In Human Events this morning I discuss the latest Muslim claim of victim status and attempt to deflect attention away from jihad terrorism: the protest in New York Friday against NYPD counter-terror measures. Unfortunately for these protesters, shortly after they protested and just after I wrote this, yet another jihad plot in New York was discovered.
Last Friday around 500 Muslims in New York marched to NYPD headquarters in lower Manhattan to protest police infiltration of mosques and surveillance in Muslim areas. It is noteworthy that we have never, in 10 years since 9/11, seen Muslims anywhere in the U.S. mount a demonstration of comparable size against Islamic jihad terrorism and the supposed “hijacking” of Islam by terrorists. Even worse, the protesters failed to explain how they would propose to stop Islamic jihad terrorism in the U.S. without this kind of vigilance.

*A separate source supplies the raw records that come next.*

# A fitted model's guesses

We ran ML-r2SCAN meta-GGA on orthorhombic ordered CoGe0.5Si1.5 (No. 20) and found that its elastic stiffness constant C12 is 111 GPa. When Hg2TiMnO6 (R3) is calculated with ML-r2SCAN meta-GGA, the elastic stiffness constant C12 is 150 GPa. We ran ML-r2SCAN meta-GGA on tetragonal Cu2PdAg3 intermetallic (No. 123) and found that its elastic stiffness constant C12 is 106 GPa. When hexagonal TaPdIr intermetallic (No. 194) is calculated with ML-r2SCAN meta-GGA, the elastic stiffness constant C12 is 221 GPa. When trigonal ScGa5CuNi5 intermetallic (No. 162) is calculated with ML-r2SCAN meta-GGA, the elastic stiffness constant C12 is 112 GPa. When tetragonal WFeCa4 intermetallic (No. 123) is calculated with ML-r2SCAN meta-GGA, the elastic stiffness constant C12 is 14 GPa. When orthorhombic Ta2Pd3Pt intermetallic (No. 25) is calculated with ML-r2SCAN meta-GGA, the elastic stiffness constant C12 is 206 GPa. We ran ML-r2SCAN+rVV10 on rhombohedral ordered BaAl0.5Ga0.5 (No. 160) and found that its elastic stiffness constant C12 is 10 GPa. When monoclinic YLaO3 (yttrium lanthanum oxide) (No. 8) is calculated with ML-r2SCAN meta-GGA, the elastic stiffness constant C12 is 95 GPa. When cubic PdMn5 intermetallic (No. 216) is calculated with ML-r2SCAN meta-GGA, the elastic stiffness constant C12 is 52 GPa. We ran ML-r2SCAN+rVV10 on triclinic TlCl2 (thallium chloride) (No. 2) and found that its elastic stiffness constant C12 is 12 GPa. We ran ML-r2SCAN meta-GGA on monoclinic YCoCuIn intermetallic (No. 8) and found that its elastic stiffness constant C12 is 65 GPa. When orthorhombic Zr2RhCl (zirconium rhodium chloride) (No. 63) is calculated with ML-r2SCAN meta-GGA, the elastic stiffness constant C12 is 58 GPa. We ran ML-r2SCAN meta-GGA on monoclinic NbNiZn11 intermetallic (No. 12) and found that its elastic stiffness constant C12 is 79 GPa. We ran ML-r2SCAN meta-GGA on Mg4NiPd3 (P4/mmm) and found that its elastic stiffness constant C12 is 82 GPa. We ran ML-r2SCAN meta-GGA on triclinic Ba10Ca10Sn6As9 (barium calcium tin arsenide) (No. 2) and found that its elastic stiffness constant C12 is 20 GPa. We ran ML-r2SCAN meta-GGA on hexagonal ErNi4B (erbium nickel boride) (No. 191) and found that its elastic stiffness constant C12 is 118 GPa. We ran ML-r2SCAN meta-GGA on cubic SrLaPd4 intermetallic (No. 216) and found that its elastic stiffness constant C12 is 86 GPa. When hexagonal HfRh3B (hafnium rhodium boride) (No. 174) is calculated with ML-r2SCAN meta-GGA, the elastic stiffness constant C12 is 173 GPa. We ran ML-r2SCAN meta-GGA on monoclinic Ag3GdCd2O6 (silver gadolinium cadmium oxide) (No. 12) and found that its elastic stiffness constant C12 is 78 GPa. When monoclinic La2Ag2In3 intermetallic (No. 12) is calculated with ML-r2SCAN meta-GGA, the elastic stiffness constant C12 is 47 GPa. We ran ML-r2SCAN meta-GGA on orthorhombic Ta3Mo2Ni intermetallic (No. 65) and found that its elastic stiffness constant C12 is 165 GPa. We ran ML-r2SCAN meta-GGA on Sc4Cu2AuIn (R-3m) and found that its elastic stiffness constant C12 is 70 GPa. We ran ML-r2SCAN meta-GGA on TiV2Ni (Ama2) and found that its elastic stiffness constant C12 is 103 GPa.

Compound; Method; Interfacial energy per unit area (γ_int) [J/m²]
TiNi2Ga/InAs(110) interface; ML-r²SCAN; 0.70
CoAl/F-terminated diamond(001) interface; ML-r²SCAN; -2.29
PdSn4/AlGaN2(000-1) interface; ML-r²SCAN; 1.71
LuSi/diamond(111) interface; ML-r²SCAN; 3.09
RhGa/GaP(001) interface; ML-r²SCAN; 1.06
TaPd3 on α-Ga2O3(0001); ML-r²SCAN; 0.81
Zr2Rh/BAs(110) interface; ML-r²SCAN; -0.16
CaSi/Ga2AsP(001) interface; ML-r²SCAN; -0.43
CoGa3/Ga2AsSb(110) interface; ML-r²SCAN; 0.79
IrSi/O-terminated diamond(001) interface; ML-r²SCAN; -1.01
TaPd3 on Si(001), with segregated Ag; ML-r²SCAN; 0.34
VNi2Ga/Si(001) interface; ML-r²SCAN; 0.17
Re3B on Ga2AsSb(001); ML-r²SCAN; 1.74
Sc2Pt/GaN(0001) interface; ML-r²SCAN; -0.64
Mo3S4 on Si(001), with segregated Er; ML-r²SCAN; 0.39
Pt3Ga on AlGaN2(0001); ML-r²SCAN; 0.93
RhSn/InGaP2(110) interface; ML-r²SCAN; 0.69
BeCu on Si(111), with segregated Ag; ML-r²SCAN; 1.05
VSb2/Ga2AsSb(001) interface; ML-r²SCAN; 0.74
TiGa3/Ga2AsSb(001) interface; ML-r²SCAN; 1.01
NbAu2 on BP(110); ML-r²SCAN; 1.85
Sb/AlP(001) interface; ML-r²SCAN; 0.83
Ti2N/Si(110) interface, with Al segregation; ML-r²SCAN; 0.94
CaSi/4H-SiC(000-1) interface; ML-r²SCAN; 1.82
ZrB12 on ZnTe(110); ML-r²SCAN; 1.69
ScGa2/AlGaN2(000-1) interface; ML-r²SCAN; 0.56
Nb3Sb/Si(111) interface, with Sb segregation; ML-r²SCAN; 0.67
Eu/AlN(000-1) interface; ML-r²SCAN; 1.08
Gd3Si5/CdS(000-1) interface; ML-r²SCAN; -1.30
CuS/CdTe(110) interface; ML-r²SCAN; 0.43
ZrZn/diamond(111) interface; ML-r²SCAN; 2.60
HfGa3 on InGaP2(001); ML-r²SCAN; 0.62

| compound | space group | system | method | remark | result |
|---|---|---|---|---|---|
| SrHg(111) deposited on Te2SO7(110) | - | - | ML-r²SCAN+rVV10 | this method failed a lab check | work of separation 2.6 J/m² |
| a-In0.41Al0.32Zn0.27O1.36 | - | - | ML-r²SCAN+rVV10 | a learned potential made the glass | formation energy -2.2 eV/atom |
| TiSnO4 | Cmmm | interstitial Li | an ML model of the study of a defect (r²SCAN, against HSE06's band edges) | further charges may be stable | defect's formation energy in mid-gap, under the growth that favours it -0.5 eV |
| cadmium telluride (CdTe) | F-43m | Sb-on-Te substitution (Sb(Te)), Δμ at the growth limit of lowest defect ΔH_f | ML-r²SCAN+rVV10 with HSE06 band edges | further charges may be stable | formation energy with Fermi level in mid gap 0.6 eV |
| In2SbTe(10-14) surface | R-3m | - | ML-r²SCAN+rVV10 | - | work function 4.4 eV |
| Hf2Ni/Si(100) Schottky junction | - | - | ML-r²SCAN with HSE06 band edges | this method failed a lab check | electron barrier 0.3 eV |
| VIr3/CdS(0001) Schottky junction | - | - | ML-r²SCAN with HSE06 band edges | this method failed a lab check | electron barrier 0.0 eV |
| V3Ge/c-BN(001) Schottky junction | - | - | ML-r²SCAN | - | interface energy 3.4 J/m² |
Learned estimates of DFT results for known or invented materials (not calculations)

Calculations on the (11-1) face of Cd2CaO3 [C2/m, no. 12] with ML-r2SCAN yield a surface energy γ of 0.98 J/m2.
With ML-r2SCAN, we obtain for the (110) face of Pd2Zr2MgLi [P4mm, no. 99] a surface energy γ of 1.35 J/m2.
With ML-r2SCAN, we obtain for the (114) face of ZnPd2Ca2 [Immm, no. 71] a surface energy γ of 0.92 J/m2.
Calculations on the (130) surface of Sr9Zn6InAg11 [Cmcm] with ML-r2SCAN yield a surface energy γ of 0.67 J/m2.
With ML-r2SCAN+rVV10, we obtain for the (10-1) face of TaTe2 [C2/m, no. 12] a surface energy γ of 0.28 J/m2.
Calculations on the (010) surface of Sc4Bi [P21/m] with ML-r2SCAN yield a surface energy γ of 1.01 J/m2.
Calculations on the (101) face of tetragonal BaCN2 with ML-r2SCAN yield a surface energy γ of 0.53 J/m2.
Calculations on the (101) face of SnMo2 [I4/mcm, no. 140] with ML-r2SCAN yield a surface energy γ of 1.47 J/m2.
Calculations on the (100) face of Ta2MnTe6 [C2/m, no. 12] with ML-r2SCAN yield a surface energy γ of 0.09 J/m2.
With ML-r2SCAN+rVV10, we obtain for the (021) face of AuNd2AlSe4 [Cmcm, no. 63] a surface energy γ of 0.59 J/m2.
With ML-r2SCAN, we obtain for the (12-35) face of Re13Ce8B12 [R-3m, no. 166] a surface energy γ of 2.18 J/m2.
With ML-r2SCAN, we obtain for the (211) face of RhCu10Sc2 [P2/m, no. 10] a surface energy γ of 1.68 J/m2.
With ML-r2SCAN, we obtain for the (001) face of PdNiAs6 [C2/m, no. 12] a surface energy γ of 0.64 J/m2.
With ML-r2SCAN+rVV10, we obtain for the (210) surface of Al4Sb3As [P-43m] a surface energy γ of 1.02 J/m2.
Calculations on the (201) face of Nb2SrKO6 [P4/mmm, no. 123] with ML-r2SCAN yield a surface energy γ of 1.25 J/m2.
With ML-r2SCAN, we obtain for the (10-10) face of Ge5C2N4 [P63cm, no. 185] a surface energy γ of 1.89 J/m2.
Calculations on the (01-11) face of Nd2TeSe2 [P-3m1, no. 164] with ML-r2SCAN yield a surface energy γ of 0.37 J/m2.
Calculations on the (010) face of In3SiPd16 [Cmmm, no. 65] with ML-r2SCAN yield a surface energy γ of 1.43 J/m2.
Calculations on the (012) face of NaRbSb2Se4 [P1, no. 1] with ML-r2SCAN+rVV10 yield a surface energy γ of 0.27 J/m2.
With ML-r2SCAN+rVV10, we obtain for the (100) face of Sr4SiAs4 [P42/nmc, no. 137] a surface energy γ of 0.69 J/m2.
With ML-r2SCAN, we obtain for the (100) face of Rh2AcSi2 [P21/c, no. 14] a surface energy γ of 1.32 J/m2.
With ML-r2SCAN, we obtain for the (001) face of InBr3 [C2/m, no. 12] a surface energy γ of 0.03 J/m2.
Calculations on the (112) surface of TaIn2BiMoPt5 [I-4m2] with ML-r2SCAN yield a surface energy γ of 1.26 J/m2.
Calculations on the (110) surface of Sc3Ir5 [Amm2] with ML-r2SCAN yield a surface energy γ of 2.11 J/m2.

Estimates from a network trained on simulations for known or invented materials (not calculations):

We ran ML-r2SCAN with hybrid band edges on SiGe3 with an ErNbO4 overlayer (remark: a learned potential made the glass; this method failed a lab check; 4f levels left out) and found that its electron barrier is 1.35 eV.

# Approximate values from a learned model for real and hypothetical materials

ML-DFT (r2SCAN) gives SmMo2 in P63/mmc a states at Fermi level of 0.98 per eV per atom. ML-DFT (r2SCAN) gives La2FeCoPd2 in P-4m2 a states at Fermi level of 0.63 per eV per atom. ML-DFT (r2SCAN) predicts that Rh5In3 in No. 65 has a states at Fermi level of 0.74 per eV per atom. ML-DFT (r2SCAN) gives Ni5CuAl4 in No. 12 a states at Fermi level of 0.430 per eV per atom.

Mg3Zn2Si (Fd-3m) | ML-r2SCAN | reflectance at the dip: 66.1 %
Machine-learning estimates for materials that may not exist (not simulated directly).

| Formula | Space group | Method | Mean lattice thermal conductivity with one isotope of each element at 300 K by the Boltzmann equation in r2SCAN [W/(m K)] |
|---|---|---|---|
| NaSrHfNbO6 | F-43m | ML-r2SCAN | 3.15 |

Crystal	Space group	Method	Second-order elastic constant C11 [GPa]
CaTaNi₄	P4/nmm	ML-r2SCAN meta-GGA	210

Estimates from a network trained on simulations for possibly hypothetical materials.

Within ML-r2SCAN+rVV10 with HSE06 band edges, monoclinic Sc2Si2O7(110)/orthorhombic CaH2(001) is found to have a valence offset (film less substrate) of -2.27 eV. the HfTeSe bilayer was studied in ML-r2SCAN+rVV10 (remark: this method failed a lab check), where its work of separation equals 0.287 J/m². Within ML-r2SCAN with HSE06 band edges, FeGe on InAlAs2(001) (remark: this method failed a lab check) is found to have an electron barrier of 0.55 eV. Cu3Au(111) on top of CeO2(110) (fluorite structure) was studied in ML-r2SCAN+rVV10 with HSE06 band edges, where its electron barrier equals 0.99 eV. Within ML-r2SCAN, Zr4TiN4 (Pm-3n) is found to have a resistivity at 300 K of 47 μΩ cm. K3NaTh2O6 (C2/m) was studied in ML-r2SCAN, where its mean electron mass equals 0.57 electron masses. Within ML-r2SCAN+rVV10, Cu4TiTe4(102) surface (I-42m) (from the bulk band edges) is found to have an ionization potential of 4.80 eV. Neutral Va(P) in Li4La5Zr2BiP4 (P-3m1) (P-rich limit) was studied in ML-r2SCAN, where its defect formation energy equals 4.60 eV. Within ML-r2SCAN, In in dilute solid solution in Mn (I-43m) is found to have a heat of solution from its element of -0.15 eV. (TiO2)0.802(Ta2O5)0.198 glass was studied in ML-r2SCAN+rVV10 (remark: a learned potential made the glass), where its density equals 5.46 g/cm³. Within ML-r2SCAN, SrRh2Ge4 (P21/c) is found to have a shear modulus of 48.5 GPa. Within ML-r2SCAN, Ra3In2(AsO4)4(010) surface (P21/c) is found to have an ionization potential of 6.42 eV. NaLuMo2O8 (I-4) was studied in ML-r2SCANh (remark: without LO-TO splitting), where its top optical phonon equals 924 cm⁻¹. a Rh2P/BeTe(110) stack was studied in ML-r2SCAN with HSE06 band edges (remark: this method failed a lab check), where its electron barrier equals 1.80 eV. Within ML-r2SCAN, YScAg2O4 (P31m) is found to have a static permittivity of 12.5. Within ML-r2SCAN+rVV10, Sn40As11Te49 glass (at.%) (remark: a learned potential made the glass) is found to have a Young's modulus of 25.4 GPa.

Predictions of a model fitted to DFT for materials that may not exist (not first-principles results).

According to ML-r²SCAN, OHf3C4 [Pm-3m] has a bulk resistivity at room temperature of 20.8 uOhm cm.

At the ML-r2SCAN+rVV10 with HSE06 band edges level, Pmmn Cu3Sn(100) on Pbca HfO2(010) (remark: this method failed a lab check) shows an Ec − EF at the interface of 1.81 eV.

According to ML-r2SCAN+rVV10, the (110) face of SiSe [Fm3̄m, cubic] has a surface energy γ of 0.27 J/m².

According to ML-r²SCAN, Ca₂Ga₂SeS₄ [I222, orthorhombic] has an electron band mass of 0.36 m0.

According to an ML model of a learned potential, amorphous S₀.₃₆Ge₀.₃₂Ga₀.₁₉Si₀.₁₃ has a density ρ of 3.64 g/cc.

At the ML-r2SCAN+rVV10 level, amorphous In₀.₈₃Ti₀.₁₁Zr₀.₀₆O₁.₅₈ (remark: a learned potential made the glass) shows an elastic modulus of 110 GPa.

According to ML-r²SCAN, the (001) surface of La2O2Te [I4/mmm] has an IP of 6.11 eV.

At the ML-r2SCAN+rVV10 level, SnMnOF₂ [C2/m, monoclinic] (remark: without LO-TO splitting) shows a top zone-centre optical mode of 552 cm-1.

According to ML-HSE, Cu₃W₂O₉ [P2₁/m, monoclinic] has a high-frequency dielectric constant of 3.52.

At the ML-r2SCAN+rVV10 level, the neutral selenium vacancy in ZnInPSe [R3m, rhombohedral] (selenium chemical potential at its upper limit) shows an energy of formation of 3.32 eV.

According to ML-r²SCAN, the (101) face of Sc₄Pt₂Zn [P4/mmm, tetragonal] has a WF of 3.29 eV.

At the ML-r²SCAN level, the neutral oxygen vacancy in Ca₅Ge₃O₁₁ [P1̄, triclinic] (oxygen chemical potential at its upper limit) shows an energy of formation of 3.36 eV.

At the ML-r2SCAN+rVV10 level, the (001) face of AgBSe₂ [I4̄2d, tetragonal] shows a surface energy γ of 0.52 J/m².

According to ML-HSE06 with spin–orbit coupling, the HgₓZn₁₋ₓSe (x = 0.5)/CdSe heterojunction on GaSb(001) (remark: this method failed a lab check) has a conduction band offset of CdSe with respect to Hg₀.₅Zn₀.₅Se of 0.40 eV.

According to ML-r2SCAN+U, YMnW2O8 [P-1] has a predicted E_gap of 1.19 eV.

At the ML-r2SCAN+rVV10 with HSE06 band edges level, the trigonal Tm₂O₂S(0001)/orthorhombic Ba₂ZnSb₂(010) heterointerface (remark: 4f levels left out) shows a valence band offset of Tm₂O₂S with respect to Ba₂ZnSb₂ of -2.73 eV.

One protester asserted: “Had this been happening to any other religious group, all of America would be outraged.” That is probably true, because no other religious group has provided any cause for such surveillance. If any group did so, then it would be incumbent upon the NYPD and all other law enforcement bodies to do the same things they have done in reaction to Islamic jihad terrorism, while of course ending immediately any surveillance or other procedure that violates constitutional protections.
For these protesters to have behaved as if the surveillance of their mosques and communities was motivated by simple “racism” and “Islamophobia” required them to ignore a particularly significant elephant in the room: the ongoing and increasingly common reality of jihad terror plots in the United States. And ignore it they did: “We”re peaceful people. We don’t deserve to be under surveillance,” said one protester. Another complained: “They think that all Muslims are criminals, and it’s not right.”
Those words recalled a prominent Muslim saying in 2010 that he wanted to combat “Islamophobia” and “to try and put a good positive spin out there that Islam is a good, peaceful religion. We”re not all terrorists, you know?”
Those were the words of Naser Abdo, a Muslim soldier in the U.S. Army who was granted conscientious objector status because he did not want to fight against his fellow Muslims in Afghanistan. After gaining this status, Abdo found a novel way to put a “positive spin out there,” and show that “we”re not all terrorists.” He began plotting to construct bombs and detonate them in a crowded restaurant full of soldiers from Fort Hood, where another Muslim, U.S. Army psychiatrist Major Nidal Malik Hasan, murdered 13 Americans in a jihad attack in November 2009. Abdo defiantly admitted his guilt in court, and even cried out, “Nidal Hasan Fort Hood 2009.”
Abdo’s case doesn’t mean that every self-described believer in Islam as a “good, peaceful religion” is a murderous liar as he was, but it does illustrate the fact that assurances are not enough from peaceful Muslims””and protests against law enforcement certainly aren’t any help, either.